Why being familiar with the neck is so important on the bass guitar
When it comes to really knowing your instrument, and how to use it to great effect, one of the big differences between amature players and professionals is their fretboard knowledge and how fluent they are in moving around the neck to play. It's all well and good being able to go fret to fret, sounding out which one plays which note, but if I were to say to you "play me a G dominant seven arpegio in 3 different places" would you be able to do that? If you are a beginner and that particular instruction sounds very daunting and off putting, please don't be discouraged. It is fairly simple once you have a good understanding of theory and these are things that you will learn on the way at your own pace. It will eventually come as naturally to you as asking a chef to cook spaghetti bolognese.
Here I will give you a number of good reasons why learning the neck is an extremely valuable skill. It is worth thinking about these points and integrating them into your learning at a pace you feel comfortable with, even if it is tiny chunks at a time. It's like learning a language, and I myself have still a long way to go.

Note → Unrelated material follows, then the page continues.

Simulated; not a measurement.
{"material": "amorphous C₄₆H₃₂Si₂₂ at 2.333 g/cm³", "family": "covalent amorphous films", "design": {"base": "C", "second": "Si", "second_percent": 22, "third": "H", "third_percent": 32, "fourth": null, "fourth_percent": 0, "packing": 97}, "nominal_atomic_percent": {"C": 46.0, "H": 32.0, "Si": 22.0}, "method": "One cell of this glass, which learned potentials quenched from the melt and DFT then relaxed. One cell's values scatter about the glass's. Springs hindered gas molecules from forming while it was hot, and where there is Si they also hinder any O from bonding to C or H. The density is an input. So fast a quench leaves far more dangling bonds than a real film has, and the composition may really crystallise or unmix. VASP then calculated the cells in r²SCAN+rVV10 at one k-point, without spin. A learned potential proposes how the ions follow a strain or a field, and directions in which it slides are pinned. That can leave one cell's modulus a fifth too high. The moduli are Voigt's averages, an upper bound. Neighbours are counted within 0.4 Å of the sum of their covalent radii but not across four-membered rings, and their means are over the atoms other than hydrogen. The mean bond length averages each kind of bond's median, and leaves out bonds to hydrogen. The formation energy is from the elements' crystals and molecules, with no correction. The electrons' responses are plain r²SCAN's. The spectrum is of independent electrons on a finer mesh, with the empty bands raised by HSE06's shift. The index is at 633 nm, from ε∞ in a finite field, with that spectrum's dispersion.", "check_against_measurements": {"summary": "Against measurements on deposited films, at their measured densities, this method's mean error, and its root-mean-square error in a change, were: Young's modulus 15% high and 31% (9 cases, and 4 with no value); index 31% high and 76% (10 cases, and 7 with no value); dielectric constant κ 4% low and 23% (13 cases, and 1 with no value). Over amorphous materials of all sorts, they were 1% high and 2% for 50 bond lengths, and 1% high and 13% for 53 coordination numbers. The index did no better than predicting no change. No formation energy or thermal conductivity was compared.", "properties": {"Young's modulus": {"bar": "missed, with an error in a change of 31%, against a bar of 22% and 143% for predicting no change", "least_change_taken_as_resolved": "37%"}, "dielectric constant κ": {"bar": "missed, with an error in a change of 23%, against a bar of 15% and 40% for predicting no change", "least_change_taken_as_resolved": "27%"}, "mean bond length": {"bar": "missed, with an error in a change of 2.7% among films, against a bar of 2% and 22% for predicting no change", "least_change_taken_as_resolved": "4%"}, "mean coordination number": {"bar": "missed, with an error in a change of 13% (15% among films), against a bar of 10% and 69% for predicting no change", "least_change_taken_as_resolved": "17%"}}, "failed": {"refractive index": "an error in a change of 76%, against a bar of 3.5% and 18% for predicting no change"}}, "atoms_in_the_cell": {"C": 60, "H": 42, "Si": 29}, "density_g_per_cm3": 2.333, "youngs_modulus_gpa": 182.705, "mean_coordination": 4.022, "mean_bond_length_angstrom": 1.812, "formation_energy_ev_per_atom": 0.119, "pressure_gpa": 1.911, "static_dielectric_constant": 7.271, "refractive_index": 2.347, "bulk_modulus_gpa": 108.509, "shear_modulus_gpa": 74.918, "electronic_dielectric_constant": 5.127, "hse06_gap_between_levels_at_gamma_ev": 2.058, "failures": [], "structure_from_the_learned_potential": {"cubic_cell_side_angstrom": 10.394, "positions_angstrom": {"C": [[9.968, 7.343, 1.681], [0.84, 2.999, 7.421], [6.398, 0.864, 4.777], [2.185, 8.16, 1.298], [10.104, 5.916, 2.052], [10.072, 3.462, 4.558], [8.22, 0.337, 1.125], [8.197, 3.036, 6.573], [9.54, 7.927, 5.487], [2.185, 2.969, 2.917], [5.677, 1.348, 7.794], [6.089, 9.602, 10.133], [1.868, 5.873, 8.672], [3.318, 7.889, 0.296], [5.238, 6.147, 9.521], [10.264, 10.235, 4.687], [10.368, 8.727, 4.428], [9.648, 10.178, 1.397], [7.219, 5.265, 7.986], [8.182, 1.393, 9.233], [1.081, 5.513, 2.624], [5.739, 6.456, 0.578], [7.599, 9.545, 0.347], [9.846, 8.268, 6.97], [0.637, 6.599, 9.401], [3.433, 1.784, 5.517], [1.077, 8.401, 7.035], [5.867, 5.05, 8.653], [8.505, 0.21, 8.719], [4.343, 0.886, 2.888], [8.183, 6.234, 8.674], [10.06, 9.567, 10.391], [1.462, 8.201, 4.418], [5.832, 8.702, 2.425], [0.252, 9.594, 7.124], [3.944, 9.299, 7.663], [7.797, 4.333, 10.262], [9.772, 6.42, 5.256], [0.192, 0.28, 6.095], [2.319, 4.65, 5.48], [4.458, 6.336, 6.431], [3.385, 3.504, 8.124], [1.867, 7.767, 5.913], [8.688, 9.397, 9.618], [7.244, 6.759, 0.57], [0.563, 3.807, 0.09], [5.866, 4.621, 3.277], [3.032, 1.025, 9.711], [6.929, 6.022, 5.125], [8.239, 5.819, 10.205], [5.483, 3.665, 5.862], [8.145, 1.601, 0.298], [4.926, 3.949, 4.35], [6.316, 5.957, 3.915], [3.763, 6.397, 3.207], [4.966, 8.553, 4.996], [6.998, 4.082, 8.965], [3.432, 4.737, 0.738], [6.853, 8.674, 7.253], [10.204, 5.606, 6.492]], "H": [[8.876, 6.009, 4.805], [0.252, 9.988, 8.129], [9.866, 1.03, 6.413], [2.227, 9.207, 1.633], [7.273, 9.329, 6.478], [9.151, 3.328, 2.011], [1.609, 2.041, 2.819], [3.451, 0.46, 2.415], [7.101, 4.234, 0.714], [9.24, 0.161, 4.444], [8.126, 2.331, 5.746], [7.704, 0.518, 2.073], [1.475, 8.136, 8.004], [0.135, 6.328, 4.483], [7.186, 2.084, 0.54], [3.264, 9.095, 8.477], [9.234, 5.529, 2.592], [3.908, 3.923, 0.185], [7.222, 7.525, 10.181], [8.526, 0.107, 7.641], [0.544, 2.047, 7.863], [5.108, 2.58, 10.11], [3.428, 0.174, 10.26], [1.161, 0.773, 6.121], [4.993, 1.135, 2.035], [8.489, 8.145, 5.284], [3.112, 8.563, 9.859], [6.709, 3.995, 2.968], [10.339, 0.59, 1.665], [10.021, 2.406, 4.296], [5.635, 0.096, 0.205], [0.516, 0.369, 3.978], [2.984, 0.792, 5.448], [5.425, 7.057, 8.928], [3.511, 10.201, 7.216], [2.516, 1.646, 0.056], [9.198, 3.925, 4.093], [0.268, 10.314, 9.874], [6.815, 1.616, 4.096], [7.239, 0.443, 5.331], [2.285, 0.663, 9.006], [2.071, 9.098, 4.22]], "Si": [[2.501, 3.061, 6.529], [7.539, 8.204, 1.748], [1.618, 3.975, 8.847], [3.861, 5.409, 4.816], [1.671, 5.971, 6.607], [4.641, 4.67, 7.336], [9.849, 6.443, 8.01], [4.742, 5.409, 1.887], [1.251, 4.204, 3.979], [3.756, 2.45, 3.783], [3.375, 6.153, 9.857], [5.268, 1.809, 6.038], [7.251, 2.455, 8.1], [5.107, 8.272, 0.761], [9.199, 3.134, 0.538], [9.908, 3.736, 6.389], [10.056, 5.55, 0.248], [6.057, 7.413, 6.084], [3.698, 8.057, 6.274], [9.523, 8.723, 2.7], [4.34, 2.118, 8.926], [7.125, 4.525, 6.229], [2.086, 7.077, 2.886], [0.586, 7.996, 0.343], [8.237, 8.124, 8.29], [5.208, 7.434, 3.564], [5.403, 9.995, 3.798], [1.858, 4.168, 1.505], [5.69, 9.844, 8.24]]}}, "structure_relaxed_by_dft": {"cubic_cell_side_angstrom": 10.394, "positions_angstrom": {"C": [[9.944, 7.321, 1.627], [0.844, 2.992, 7.419], [6.409, 0.858, 4.781], [2.217, 8.175, 1.297], [10.073, 5.893, 2.109], [10.08, 3.448, 4.559], [8.231, 0.355, 1.146], [8.193, 3.039, 6.577], [9.54, 7.914, 5.468], [2.199, 2.964, 2.909], [5.681, 1.341, 7.803], [6.103, 9.607, 10.141], [1.873, 5.875, 8.646], [3.329, 7.909, 0.271], [5.244, 6.171, 9.506], [10.232, 10.224, 4.667], [10.365, 8.716, 4.414], [9.65, 10.182, 1.424], [7.228, 5.269, 7.992], [8.206, 1.394, 9.246], [1.07, 5.5, 2.628], [5.734, 6.463, 0.574], [7.609, 9.557, 0.376], [9.851, 8.258, 6.95], [0.659, 6.613, 9.402], [3.438, 1.78, 5.512], [1.074, 8.408, 7.015], [5.873, 5.074, 8.656], [8.53, 0.205, 8.747], [4.363, 0.89, 2.889], [8.175, 6.228, 8.699], [10.077, 9.587, 0.022], [1.467, 8.208, 4.413], [5.795, 8.703, 2.421], [0.229, 9.592, 7.103], [3.949, 9.309, 7.65], [7.776, 4.346, 10.274], [9.769, 6.405, 5.247], [0.159, 0.28, 6.074], [2.333, 4.635, 5.492], [4.469, 6.328, 6.421], [3.391, 3.507, 8.149], [1.866, 7.769, 5.897], [8.705, 9.403, 9.655], [7.225, 6.763, 0.581], [0.57, 3.825, 0.078], [5.893, 4.596, 3.254], [3.008, 1.01, 9.704], [6.955, 6.008, 5.102], [8.203, 5.82, 10.206], [5.477, 3.676, 5.865], [8.181, 1.617, 0.306], [4.952, 3.943, 4.344], [6.345, 5.939, 3.888], [3.75, 6.368, 3.204], [4.962, 8.543, 4.988], [6.986, 4.089, 8.98], [3.421, 4.746, 0.717], [6.848, 8.66, 7.254], [10.2, 5.603, 6.495]], "H": [[8.868, 5.99, 4.803], [0.227, 9.992, 8.109], [9.823, 1.023, 6.402], [2.263, 9.219, 1.663], [7.307, 9.303, 6.489], [9.167, 3.321, 2.031], [1.636, 2.023, 2.824], [3.466, 0.484, 2.4], [7.081, 4.244, 0.732], [9.198, 0.128, 4.423], [8.124, 2.335, 5.745], [7.705, 0.547, 2.093], [1.474, 8.166, 7.993], [0.133, 6.294, 4.472], [7.229, 2.122, 0.555], [3.243, 9.157, 8.457], [9.206, 5.546, 2.685], [3.893, 3.942, 0.141], [7.232, 7.543, 10.202], [8.53, 0.089, 7.668], [0.561, 2.038, 7.874], [5.088, 2.555, 10.146], [3.393, 0.141, 10.24], [1.125, 0.786, 6.098], [5.042, 1.13, 2.052], [8.484, 8.137, 5.27], [3.097, 8.556, 9.817], [6.731, 3.964, 2.927], [10.344, 0.589, 1.717], [10.037, 2.387, 4.301], [5.635, 0.112, 0.19], [0.471, 0.371, 3.952], [2.988, 0.786, 5.42], [5.445, 7.094, 8.927], [3.555, 10.207, 7.15], [2.495, 1.637, 0.052], [9.215, 3.918, 4.077], [0.277, 10.352, 9.902], [6.811, 1.621, 4.096], [7.258, 0.455, 5.344], [2.256, 0.67, 8.986], [2.081, 9.106, 4.199]], "Si": [[2.516, 3.052, 6.546], [7.537, 8.2, 1.798], [1.611, 3.977, 8.855], [3.867, 5.383, 4.802], [1.663, 5.956, 6.608], [4.636, 4.678, 7.353], [9.853, 6.492, 8.011], [4.733, 5.391, 1.873], [1.26, 4.196, 3.979], [3.772, 2.454, 3.775], [3.372, 6.165, 9.836], [5.275, 1.814, 6.041], [7.249, 2.449, 8.113], [5.1, 8.285, 0.759], [9.214, 3.178, 0.552], [9.908, 3.734, 6.39], [10.014, 5.658, 0.304], [6.065, 7.394, 6.068], [3.703, 8.04, 6.282], [9.508, 8.685, 2.689], [4.335, 2.105, 8.935], [7.13, 4.53, 6.239], [2.073, 7.07, 2.868], [0.616, 8.003, 0.366], [8.19, 8.114, 8.362], [5.186, 7.422, 3.544], [5.408, 9.982, 3.798], [1.847, 4.162, 1.481], [5.695, 9.846, 8.246]]}}, "run_times": ["melt and quenches on learned NEPs in LAMMPS, and an anneal on PET-MAD-S 1.6, 6 runs (126 to 132 atoms): 5,736 to 6,002 s each on 4 vCPUs (AMD EPYC).", "r²SCAN+rVV10 relaxation in VASP, 6 runs (126 to 132 atoms): 414 to 825 s each on 16 vCPUs (AMD EPYC, Intel Xeon).", "r²SCAN response to a field in VASP, 4 runs (130 to 132 atoms): 540 to 1,269 s each on 16 vCPUs (AMD EPYC, Intel Xeon).", "r²SCAN+rVV10 force constants in VASP, 3 runs (130 to 131 atoms): 411 to 687 s each on 16 vCPUs (AMD EPYC, Intel Xeon).", "r²SCAN+rVV10 elastic constants in VASP, 6 runs (126 to 132 atoms): 558 to 804 s each on 16 vCPUs (AMD EPYC, Intel Xeon).", "HSE06 levels in VASP, 4 runs (130 to 132 atoms): 72 to 102 s each on 16 vCPUs (AMD EPYC, Intel Xeon).", "r²SCAN optical spectrum in VASP, 4 runs (130 to 132 atoms): 237 to 371 s each on 16 vCPUs (AMD EPYC, Intel Xeon).", "r²SCAN+rVV10 force constants in VASP, with no result: 344 s on 16 vCPUs (Intel Xeon)."]}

1) Scales and arpeggios, and imrovising
A lot of bass lines are very simple, and that is all they need to be. But some lines are more complicated and with many genres of music you will want to groove along with the song and be able to improvise around the chord progessions and melodies. If you are not doing this then you are not using your instrument to its full potential and standing out as a great bass player. The key to this is understanding key signitures and how chords are constructed from those keys (using arpeggios and scales), as well as knowing which intervals work and which don't. You don't want to be playing any random notes in the scale. It is better to know which notes you are targetting and why. The reason you need to know the entire neck to do this like a pro is the song could be played in any key, so it is useful to be able to adapt to any situation.
2) Key changes
Which brings us to our next point. I have lost count the amount of times I have spent time learning a song perfectly only for the singer to say that they need to change the key as the song doesn't fit their vocal range. This is something you will have to deal with as you cannot afford to be selfish. If a key change is required to serve the song and serve the band as a whole then you must be agreeable. Sometimes all this requires is shifting the whole thing up or down a few frets. Sometimes the hand positions could become compromised or there are open strings used, in which case you might need to completely re-arrange the way you play the part.
Every instrument generally has a frequency band that it fits into. Hi hats take the top end, guitar is a mid-range instrument and a bass fits into the lows to mids. You get the idea. To make a band sound good, every instrument has to have it's own space in the mix otherwise instruments will clash and it could end up sounding pretty underwhelming and awful. It could be that the part you have learned is not providing a low enough tone to provide a band with that deep bassy feel and you may have to shift down an octave. Sometimes you may be playing too low and will have to do the opposite. Either way, it will be your job to identify this problem. Sometimes it will be a producer or band leader, and they will dictate to you what you must play. but a lot of the time it will be up to you to recognise when something isn't working and you must know how to adjust on the fly.
4) Sight reading
This is a very daunting topic and a lot of people can't do it. It is not essential to be able to sight read and there are many top musicians who can't read a bar of music to save their life, so it is not the be all and end all. However it is an extremely useful skill in some fields, especially in the session world or if you are playing on a cruise ship band. You wont have time to learn all the songs and they will normall give you some sort of lead sheet on the night of the gig, or sometimes new songs will be added and you will be expected to play it. If you can't, you might end up feeling embarassed and inadequate around the other musicians, and could even end up loosing the gig.
Sight reading is a skill that takes years to perfect, but to be a true master at it, you need to be able to play in any given key on any area of the neck. You could see a collection of notes on the page, and there could be a number of ways or places you can play it. All with different advantages and dissadvantages. Some ways might have more options for you to go up or down in pitch for the songs needs, but could involve more stretching than if you played it elsewhere. This is while it is helpful to know the commonly played areas of the neck off by heart.
I hope there are some useful points for you to think about. Maybe start integrating excercises into your routine and start experimenting. It could give you some skills that will come in very handy one day.